On 5/5/22 17:27, Francois Gouget wrote:
On Wed, 4 May 2022, Rémi Bernon wrote: [...]
When a patch is submitted that is detected as potentially touching more than a single test, all the tests for the module are queued for testing. However this isn't done through WineTest, and instead they are all queued and tested separately, at least on the Windows VMs.
Wouldn't it be better to always run the tests through WineTest, and make it run all the tests that need checking at once?
That would certainly be more efficient time-wise.
Network-wise there's the issue that WineTest.exe is big because it always contains all the tests so it would cause more network traffic. But the traffic issue is probably minor and it is probably possible to tweak the builds to reduce the size.
Yes, winetest.exe is large (77Mo here), but I think it can compress well. A zstd version is ~12Mo, xz is ~9Mo. Still 5-10x larger than individual test executables but if you count the overhead of copying these tests for every subtests to run, it may not be so much of a difference anymore.
But as you mentionned, the main issue is that the tests could interfere with each other which so far has been regarded as "polluting" the results. But we could see things differently.
I agree that it may be problematic, but it also means that we would perhaps have less of these failures in the nightly builds if they get caught early.
It'd also be more easy to debug, as sending a patch touching two module tests would be enough to run the two tests at once and debug combined issues. Whereas right now I think you have to upload winetest yourself and run the right command-line.
It's also only going to be causing problems if you run some combinations of tests, and most of the time only one test is run at once, or all the tests for a single module, which should have less weird interactions.
Another question, unrelated to the performance problems, could we consider adding more Desktop/WM environments to the Debian VMs? I think it could be interesting to have to track down winex11 bugs, though it's probably likely to have several broken tests.
So far the main goal has been to avoid failures so the desktop environment has been optimized with that in mind (so fvwm with a carefully crafted configuration).
But again things have changed since then. Most importantly the TestBot can now distinguish old failures from new ones and I'm still working towards having a way to prevent the "always new" failures from causing false positives.
With those two in place running the tests in configurations known to cause failures is less of an issue.

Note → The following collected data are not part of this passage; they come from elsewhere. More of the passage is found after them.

gamma-TiAl [P4/mmm], (110) surface, 12.0 Å film by GGA-PBE => surface energy per unit area 1.63 J m-2
TiSb<sub>2</sub> (titanium diantimonide) [I4/mcm, no. 140], (101) facet, d<sub>slab</sub> = 11.0 Å by GGA-PBE => surface energy per unit area 0.89 J m-2
beta-MoB [Cmcm], (001) surface, 7.7 Å film by WC (remark: doubtful: it includes the strain energy of another functional's geometry) => surface energy per unit area 3.79 J m-2
thortveitite-type indium germanate, (110) facet, d<sub>slab</sub> = 5.2 Å by MACE-MPA-0 (machine-learned potential) => surface energy per unit area 0.79 J m-2
NbSb<sub>2</sub> (niobium diantimonide) [C2/m, no. 12], (010) facet, d<sub>slab</sub> = 7.2 Å by WC (remark: doubtful: it includes the strain energy of another functional's geometry) => surface energy per unit area 1.48 J m-2
V<sub>2</sub>CN [P4/mmm, no. 123], (110) facet, d<sub>slab</sub> = 10.3 Å by GGA-PBE => surface energy per unit area 1.04 J m-2
LuBa<sub>2</sub>Cu<sub>3</sub>O<sub>6</sub> [P4/mmm, no. 123], (101) facet, d<sub>slab</sub> = 10.9 Å by r²SCAN => surface energy per unit area 1.04 J m-2
Ti<sub>2</sub>NbN<sub>3</sub> [Immm, no. 71], (001) facet, d<sub>slab</sub> = 9.1 Å by r²SCAN (remark: doubtful: it includes the strain energy of another functional's geometry) => surface energy per unit area 2.76 J m-2
Ag<sub>2</sub>In [R-3m, no. 166], (11-20) facet, d<sub>slab</sub> = 7.8 Å by PW91 (remark: doubtful: it includes the strain energy of another functional's geometry) => surface energy per unit area 0.48 J m-2
FeCo2Ni3 [C2/m], (100) surface, 6.0 Å film by GGA-PBEsol => surface energy per unit area 2.35 J m-2
MgSnN<sub>2</sub> (magnesium tin nitride) [P3m1, no. 156], (11-20) facet, d<sub>slab</sub> = 6.9 Å by GGA-PBE => surface energy per unit area 1.25 J m-2
ZrN (zirconium mononitride) [P6<sub>3</sub>/mmc, no. 194], (10-10) facet, d<sub>slab</sub> = 5.5 Å by GGA-PBEsol => surface energy per unit area 2.27 J m-2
First-principles data

Q: What does r²SCAN give for SrAuGa2Al (Imm2)?
A: The wavelength (dip in reflectance) is 440 nm and the reflectance (dip in reflectance) is 52 %.

Q: What does r2SCAN+U give for NiCr3(OH)6Cl2 (R-3m)?
A: The formation energy is -1.40 eV/atom.

Task: estimate the HSE06 result for Cs2ZnGe2O6 (C2221).
Answer: calculated band gap 4.91 eV

Task: estimate the r²SCAN result for Sr2Pt4Si3Sb (P-4m2).
Answer: resistivity times mean free path along worst axis 67.2 ×10⁻¹⁶ Ω m²

Q: What does r2SCAN+rVV10 give for InGe6Te8 (R-3)?
A: The elastic constant (C15) is 1.5 GPa.

Q: What does r2SCAN+rVV10 give for Rb2Ni3Se4 (Fmmm)?
A: The electron density of states mass is 2.0 m_e, the effective density of conduction states at 300 K is 6.9e+19 per cm³, the distance to the next conduction band is 0.45 eV, the hole mass is 1.5 m_e, the hole density of states mass is 3.6 m_e and the effective density of valence states at 300 K is 1.7e+20 per cm³.

Task: estimate the r²SCAN result for V12MoSn3 (Pmmm).
Answer: formation energy -0.09 eV/atom

Q: What does r²SCAN give for La4RuPt2 (Pbam)?
A: The absorption of a small sphere in water (400 to 700 nm) is 16 μm²/μm³ and the absorption of a small sphere in water (700 to 1350 nm) is 6.5 μm²/μm³.

Q: What does r²SCAN give for Sc2Ni2Ga (Immm)?
A: The electrons per atom (filled shells, Ga 4p) is 2.8 and the band centre from the Fermi level (filled shells, Ga 4p) is -2.90 eV.

Q: What does r²SCAN give for BaCuN (C2/c)?
A: The reflectance (450 nm) is 24 %, the reflectance (550 nm) is 29 %, the reflectance (633 nm) is 30 % and the reflectance (650 nm) is 30 %.

Q: What does HSE06 give for PuPdPb (P63/mmc)?
A: The calculated band gap is 0.00 eV.

Q: What does r2SCAN+U give for Bi7Fe3Ti3O21 (Cm)?
A: The electrons per atom (filled shells, Ti 3d) is 1.9, the band centre from the valence band top (filled shells, Ti 3d) is -3.55 eV, the electrons per atom (filled shells, O 2p) is 5.0 and the band centre from the valence band top (filled shells, O 2p) is -2.87 eV.

Task: estimate the r²SCAN result for CoAl4 (Cmmm).
Answer: resistivity times mean free path along worst axis 26.3 ×10⁻¹⁶ Ω m²

Task: estimate the r²SCAN result for NiGaSi (F-43m).
Answer: nearest neighbours (Ni–Ga) 2.38 Å and nearest neighbours (Ni–Si) 2.38 Å

Task: estimate the r2SCAN+rVV10 result for CsRbSe5 (Cm).
Answer: elastic constant (C46) -4.7 GPa

Task: estimate the r²SCAN result for 119Sn Mössbauer spectroscopy of Rh2PdSn4 (C2/m).
Answer: mean isomer shift against CaSnO3 or SnO2 1.99 mm/s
[PET-OMat-S+D3(BJ) (machine-learned potential)] Sc2GaAlN4 in P4/mmm: bulk modulus K = 209 GPa
[GFN1-xTB (tight binding)] Sn2SiGe in Imm2: polycrystalline longitudinal elastic wave velocity vl = 4.333 km/s, polycrystalline transverse sound velocity = 1.987 km/s, θD from elastic constants = 219.8 K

Computed values

compound; space group; theory; result; measured
NdAlTeO6; P312, #149; PBEsol; density 5.79 g/cm³; -
Ba2Ru2HgAs2; P2_1/m, #11; r2SCAN+rVV10; "density 7.52 g/cm³; energy above competing phases 78 meV/atom; cohesive energy 4.26 eV/atom; states at Fermi level 0.53 per eV per atom"; -
HgInAsSe; P-4m2, #115; PBE; "density 6.40 g/cm³; cohesive energy 2.22 eV/atom; states at Fermi level 0.12 per eV per atom"; -
C15 LaRh2; Fd-3m, #227; PBE; "density 10.04 g/cm³; energy above competing phases -100 meV/atom; cohesive energy 5.91 eV/atom; states at Fermi level 0.45 per eV per atom"; -
Lu2ScNi2; R-3, #148; r2SCAN; "density 8.66 g/cm³; energy above competing phases 10 meV/atom; cohesive energy 4.76 eV/atom; states at Fermi level 0.94 per eV per atom"; -
YBeGe; P63/mmc; r2SCAN+rVV10; "density 5.29 g/cm³; energy above competing phases -68 meV/atom; cohesive energy 4.87 eV/atom; states at Fermi level 0.39 per eV per atom"; -
AgInP2O7 (silver indium pyrophosphate); P2_1/c, #14; r2SCAN; "density 4.62 g/cm³; energy above competing phases -30 meV/atom; cohesive energy 4.94 eV/atom"; density 4.67 g/cm³ (monoclinic, single crystal, calculated from X-ray cell)
In3Te4; R-3m, #166; r2SCAN+rVV10; "density 6.55 g/cm³; energy above competing phases 23 meV/atom; cohesive energy 2.97 eV/atom; states at Fermi level 0.18 per eV per atom"; -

Simulation summary

Compound & Space group & Method & Result \\
\hline
Cs3KTh2Se6 & C2/m & r2SCAN+rVV10 & band centre from the valence band top (filled shells, Th 5f) -1.00 eV; electrons per atom (filled shells, Se 4p) 4.8; band centre from the valence band top (filled shells, Se 4p) -1.35 eV \\
BaLaAgSe$_3$ (barium lanthanum silver selenide) & Cmcm & r2SCAN+rVV10 & band centre from the valence band top (filled shells, La 4f) -1.05 eV; electrons per atom (filled shells, Se 4p) 5.0; band centre from the valence band top (filled shells, Se 4p) -1.83 eV \\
Simulation summary

Within DFT-LDA, tetragonal TiFe$_2$In (P4/mmm, tetragonal) (spins parallel) is found to have a net spin moment of 0.2 Bohr magnetons per atom. CrNi7 (Fm-3m) was studied in GGA-PBEsol, where its net spin moment equals 0.6 Bohr magnetons per atom. Within HSE06 hybrid DFT, orthorhombic Ca$_2$Co$_2$CuO$_5$ (Amm2, orthorhombic) (+2% biaxial strain in the (001) plane) (remark: doubtful: the result may owe much to the strain of another method's geometry) is found to have a net spin moment of 0.5 Bohr magnetons per atom. Within BEEF-vdW, tetragonal Cr$_2$Ru$_3$Ga (P4/mmm, tetragonal) is found to have a net spin moment of 0.5 Bohr magnetons per atom. trigonal Fe$_5$Ge (P$\bar{3}$m1, trigonal) (-1% biaxial strain in the (11-20) plane) was studied in GGA-PBEsol, where its net spin moment equals 1.6 Bohr magnetons per atom. Co3Pd (P63/mmc) (spins ferromagnetic) was studied in GGA-PBEsol, where its net spin moment equals 1.4 Bohr magnetons per atom. Within GGA-PBEsol, tetragonal MnAuLi (I4mm, tetragonal) (spins 120° spiral) is found to have a net spin moment of 0.0 Bohr magnetons per atom. Within BEEF-vdW, orthorhombic TiTaCo$_4$Pt$_2$ (Pmm2, orthorhombic) is found to have a net spin moment of 0.3 Bohr magnetons per atom. orthorhombic PdCo$_2$PtGe$_2$ (Amm2, orthorhombic) was studied in HSE12s, where its net spin moment equals 0.0 Bohr magnetons per atom. rhombohedral Fe$_2$Co$_2$Ga (R$\bar{3}$m, rhombohedral) was studied in HSE06 hybrid DFT, where its net spin moment equals 1.8 Bohr magnetons per atom. orthorhombic ZrFe$_5$B$_2$ (Immm, orthorhombic) (spins ferromagnetic) was studied in GGA-PBEsol, where its net spin moment equals 1.1 Bohr magnetons per atom. Cr2FeGaN (P4/mmm) (+2.4% biaxial strain in the (001) plane, other dimensions held) was studied in PBEsol+SOC, where its net spin moment equals 0.3 Bohr magnetons per atom.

Cr$_{5}$Ba$_{5}$O$_{14}$ [P$\bar{3}$m1, trigonal] by r2SCAN+U → largest site-resolved magnetic moment 2.33 μB, magnetization 0.00 T, ferromagnetic stabilization energy relative to the lowest competing magnetic order -77 meV per magnetic atom; vs expt.: ordered moment 0.9 μB (5-layer polytype, for Cr, 5 K, neutron powder diffraction)
RbLaS4 [P4/nbm], temperature: 900, bands: hse06, carriers: holes, doping: 19 by strained cells' stresses (r2SCAN) → longitudinal elastic modulus (AMSET input) 65 GPa
MgSrBaO$_{3}$ [C2/c, monoclinic], wavelength: 213, thickness: 1200, diameter: 40, bias: 3, gap: HSE06, bands: semilocal by a photodiode's simulation (drift-diffusion, with HSE06's gap and AMSET on r2SCAN's bands) → photodiode 3 dB bandwidth 6.80 GHz, QE at 213 nm 100 %, bandwidth-efficiency product (BEP) 6.80 GHz, saturation photocurrent density 1415.2 A/cm²
V$_{3}$Zr$_{3}$N [Fd$\bar{3}$m, cubic] by r2SCAN, for the best-conducting or the mean polarisation (remark: above a zero of ε1 at 1.44 eV that is too damped to count) → lowest plasmon energy (best-conducting or mean polarization) 17.37 eV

Computed values

Within HSE06, a two-dimensional (2D) nanosheet of PtS₂ is found to have a calculated band-gap energy of 2.7 eV.

Ti₅C₂N₃ (C2/m) (+0.5% biaxial strain in the (001) plane) was studied in GFN1-xTB (tight binding), where its strain energy equals 0.731 meV per atom and its average in-plane normal stress (+ tensile, − compressive) equals 2.191 GPa.

Cs₂PbF₆ (Fm-3m) was studied in PET-MAD-S 1.6 (machine-learned potential), where its softest optical mode frequency at q = 0 (negative if unstable) equals 61.22 cm^-1.

ordered WSe₀.₅Te₁.₅ (P3m1) (+2.4% uniaxial strain along [11-20], other dimensions held) was studied in rev-vdW-DF2, where its calculated Eg (direct) equals 0.715 eV.

ordered Cd₀.₅Hg₀.₅Te (P3m1) (at 1 GPa) was studied in HSE06, where its calculated band-gap energy equals 0.4 eV.

Within PBE, Fe4Pd2PtNi (C2/m) (on the lattice of Fe4Co2PtNi) is found to have a mean nearest-neighbour distance of 2.534 Å and a Pd-site bond length averaged over the 12 nearest neighbours of 2.575 Å.

Li₂TaNbO₆ (C2) (-1% uniaxial strain along [010]) was studied in PBEsol, where its distance from niobium to the furthest atom in its first coordination sphere equals 2.023 Å and its mean strain normal to the load axis equals 0.101 %.

Within PET-OMat-S (machine-learned potential), ordered W₀.₅Mo₀.₅C (Pmm2) (+3.38% shear strain between [100] and [010]) is found to have a strain energy of 8.875 meV per atom and a τ_shear of 7.851 GPa.

Within r2SCAN, Sc₂InAlN₄ (R3m) (R3m order with 30% unlike pairs) is found to have an average electron effective mass of 0.61 m0.

Within r2SCAN, a sheet of SnGeBi4Se8 (+2.4% biaxial strain in its plane) (remark: doubtful: the k-mesh, or the interpolation on it, may be too coarse) is found to have a vacuum work function of 5.8 eV.

Sc₂InAlO₆ (R3) (R3 order with 54% unlike pairs) was studied in SevenNet-l3i5 (machine-learned potential), where its volume equals 11 Å³/atom.

Within LDA, ZnGeO₂ (P4mm) is found to have a softest optical mode frequency at q = 0 (negative if unstable) of 97.81 cm^-1.

MgCdZn₂O₄ (P3m1) (P3m1 order with 20% unlike pairs) was studied in PBEsol, where its volume equals 13 Å³/atom.

Within PBEsol, SnPbZr₂O₆ (P4/mmm) (remark: doubtful: it includes the strain energy of another functional's geometry) is found to have a ΔEf of -2.4 eV atom⁻¹.

Cu₂Al₂SbPCl₂ (C2) was studied in PBE, where its d_min(Cu–first shell) equals 2.190 Å and its distance from copper to the furthest atom in its first coordination sphere equals 2.190 Å.

GeTa₄C₄Sn (P3m1) (+3.38% shear strain between [11-20] and [1-100]) was studied in MS2, where its DOS within ~0.2 eV of EF equals 0.300 states/eV per atom.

One way support for multiple desktop environments could be done in the current framework would be to have one Linux VM per desktop environment. However that means compiling once per test environment which has an impact on performance. With a fast new server (or servers) that could work though.
The alternative would be to install multiple desktop environments in the same Debian VM (easy) and have the client-side TestBot script switch from one desktop environment to another based on the configuration to test. I'm not sure how that would work though.
I think it's safer to use multiple VMs. And it would let us test desktop environments in their vanilla flavor, which is imho what we should try to make work best. I think mixing or switching desktop environments often ends up with undesired side effects.
I also intend at some point, when win32u conversion will be more settled, to finish sending my nulldrv patches, and I think it'd be nice to have a testbot flavor that could be configured to use it instead of the default graphics driver.
It sounds like that's just a matter of configuring the test environment to use nulldrv instead of the regular graphics driver (including possibly unsetting $DISPLAY). So that would be a bit like setting the locale and could probably be done through the missions mechanism without requiring a separate test environment.
Yeah I don't know how the prefix preparation is done. Right now there's no environment variable to control the driver, and unsetting DISPLAY was considered as not great as it could hide a genuine user mistake without complaining.